States and Arab countries is nothing new. U.S. support

for Israel and an anti-Western streak in Arab politics

have frequently put the two at cross-purposes. 

But the events of the past 10 months have cut far

deeper, upending trends in tourism, education and

trade that helped strengthen ties despite

disagreements over foreign affairs. 

If Saudis did not like U.S. coziness with Israel, they

did like Disney World, and flocked there each summer

on Saudi Arabian Airlines' weekly flights from Jiddah

to Orlando. Demand has disappeared, and the flights

have been canceled. 

If Egyptians bemoaned their educational system,

increasing numbers of them found alternatives in the

United States, with more than 2,200 studying at U.S.

colleges last year. 

Visa applications for the upcoming academic year,

however, have fallen by about 50 percent, according to

the U.S. Embassy in Cairo. 

At Amideast, weekly sessions explaining the U.S.

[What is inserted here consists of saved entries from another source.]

First-principles data

DFT-r2SCAN gives the (110) surface of intermetallic ZrPtZnIn (#216) (6.9 Å film) a surface energy γ of 1.12 J m⁻².

DFT-PBEsol predicts that the (100) surface of CsTaSBr4 (#5) (5.6 Å film) has a surface energy γ of 0.02 J m⁻².

DFT-PBEsol predicts that the (100) surface of intermetallic Ca6IrAg5 (#65) (7.6 Å film) has a surface energy γ of 0.69 J m⁻².

r2SCAN+SOC gives the (100) surface of IrPdGe2 (Pmn21) (5.4 Å film) a surface energy γ of 1.56 J m⁻².

BLYP predicts that the (001) surface of CuTeSe (P213) (12.6 Å film) (remark: doubtful: it includes the strain energy of another functional's geometry) has a surface energy γ of -0.08 J m⁻².

DFT-r2SCAN predicts that the (11-20) surface of Ba2SeTe (#166) (4.8 Å film) has a surface energy γ of 0.49 J m⁻².

DFT-r2SCAN predicts that the (110) surface of intermetallic Ba2MgBi2 (#36) (19.2 Å film) has a surface energy γ of 0.66 J m⁻².

vdW-DF predicts that the (110) surface of MnFe3PtPd (Pmm2) (4.3 Å film) (remark: doubtful: it includes the strain energy of another functional's geometry) has a surface energy γ of 1.67 J m⁻².

PET-OMAD-S (machine-learned potential) predicts that the (100) surface of SrRuSi3 (strontium ruthenium silicide) (#107) (8.4 Å film) has a surface energy γ of 1.04 J m⁻².

DFT-PBEsol gives the (100) surface of LaInOSe2 (#129) (6.1 Å film) a surface energy γ of 0.68 J m⁻².

DFT-PBEsol predicts that the (010) surface of InGaP2 (indium gallium phosphide) (#8) (8.0 Å film) has a surface energy γ of 0.74 J m⁻².

DFT-r2SCAN predicts that the (110) surface of NbRhAu (I4mm) (11.9 Å film) has a surface energy γ of 1.61 J m⁻².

Simulation summary

| Compound | Space group | Case | Functional | Remark | Result |
|---|---|---|---|---|---|
| GeSiO4(001) slab | P-421m, tetragonal | 16.8 Å thin film | DFT (PBEsol) | - | EA 5.33 eV |
| HfWCr4 | F-43m | Ti substituting for Cr, 1 in 16 | DFT (r2SCAN) | - | unit cell dimension a 6.936 Å; average distance from the dopant site to its 6 nearest neighbors 2.516 Å; relative change in mean atomic volume 1.389 % |
| Y2PTe | R-3m | (11-20) surface, 8.1 Å film | GAM | - | theoretical energy gap 0.00 eV |
| Ca3Pd8Au | R3m, rhombohedral | point defect Zn_Au, 1/4 substitution | SG4 | - | N(E) within ~0.4 eV of EF 0.560 states/eV per atom |
| Mg2Zn6S7Se | P3m1 | B substituting for Zn (site 3 of 6), 1 in 18 | optPBE-vdW | - | theoretical largest Eg near the Fermi energy 2.087 eV; theoretical HOMO-LUMO gap 0.000 eV |
| La3Ni | Pnma | (100) surface, 10.5 Å film | OFR2 | doubtful: it includes the strain energy of another functional's geometry | E_surf 0.94 J/m² |
| Sc3O | P6322, hexagonal | point defect Vac_Sc^0, 24-atom host supercell, O-rich regime | DFT (LDA) | doubtful: it includes the strain energy of another functional's geometry | formation enthalpy 0.15 eV |
| BaPbMgF6 | Cmcm, orthorhombic | - | hybrid DFT (HSE06) | doubtful: the cell and its end members may not have kept one structure | mixing energy relative to Ba2MgF6 and Pb2MgF6 in the I4/mmm structure -19.12 meV atom⁻¹ |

university system now draw five or fewer students

instead of the 25 or more who routinely attended

before Sept. 11. 

If Arab-U.S. trade was small by American standards, it

was growing, as fast food franchises, consumer goods,

automobiles and computers began to flow more freely

into newly opened economies, such as Egypt's, or to

newly prosperous countries in the Persian Gulf.

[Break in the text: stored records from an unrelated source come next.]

Simulation summary

With r²SCAN, we obtain for Sc$_6$OsTe$_2$ (P-62m) a density of 5.94 g/cm³.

We ran PET-OMat-S+D3(BJ) (machine-learned potential) on a 2D slab of PbZnSe₂ (+1.5% biaxial strain in its plane) and found that its lowest optical phonon at the zone centre (negative if imaginary) is 21.68 cm⁻¹.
junction between KNbO3 and KTaO3, strained to SrSnO3 (001); a dielectric-dependent hybrid with spin–orbit coupling (remark: this method failed a lab check: barrier for electrons); electron barrier from the first layer into the second 0.646 eV
junction between InAlP (In content 43.75%) and AlGaAs (Al content 25%), strained to GaAs (110); HSE06 with spin–orbit coupling; electron barrier from the first layer into the second 0.086 eV; hole barrier from the first layer into the second -0.658 eV; calculated first layer's gap 2.196 eV; calculated second layer's gap 1.624 eV
junction between InAlP (In content 31.25%) and Al0.6875Ga0.3125As0.6875P0.3125, strained to GaAs (001); HSE06 with spin–orbit coupling; electron barrier from the first layer into the second 0.147 eV; hole barrier from the first layer into the second -0.332 eV; calculated first layer's gap 2.087 eV; calculated second layer's gap 1.901 eV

Between a global recession and a well-organized Arab

boycott of U.S. products, however, trade between the

United States and Arab countries is down about 25

percent since last year.

Economists say it is hard to determine accurately how

much of the decline can be attributed to such

international factors as exchange rates and the price

of oil, but there is extensive anecdotal evidence that

the boycott has taken a toll.

Word of the boycott, triggered by the Israeli military

incursion in the West Bank that began in March and

perceived U.S. support for it, spread through coffee

house chatter and Friday prayers, shoe-leather

leafleting, mobile phone messages and Web sites that

listed U.S., Israeli and other businesses whose

products should be avoided. 

At its peak, the effort cost soft drink companies and

fast food franchises 40 percent or more of their

business in the Arab world, and left some companies,

including Procter & Gamble, with serious branding

problems. The company lost a reported 60 percent of

its sales of Ariel detergent, solely because of the

product's name. 

Originally a European product now manufactured in

Egypt through a local limited partnership, Egyptian

consumers identified it with Israeli Prime Minister

Ariel Sharon, and stopped buying. 

"It is quieting down . . . but it goes into 20 or 30

percent" in terms of lost sales, said Loula Zaklama,

president of Rada Research, a marketing company that

has been advising Procter & Gamble. 

Even though the boycott had little apparent impact on

the United States -- an executive at McDonald's parent

office was not even aware of it -- the local effect

was so intense that officials leapt to the defense of

Arab franchise investors. 

In Saudi Arabia, the interior minister, Prince Nayef,

discouraged the boycott, saying it would weaken the

local economy but would not influence U.S. policy -- a

sentiment echoed by President Hosni Mubarak of Egypt. 

In Jordan, labor unions and Islamic groups were

forbidden to promote the boycott on the grounds that

it would hurt the Jordanian economy and damage

national security. 

The boycott is, however, still going on. And though

its effect has abated -- Coke and Pepsi both launched

aggressive marketing efforts tied to the World Cup to

regain market share -- it is still noticeable. 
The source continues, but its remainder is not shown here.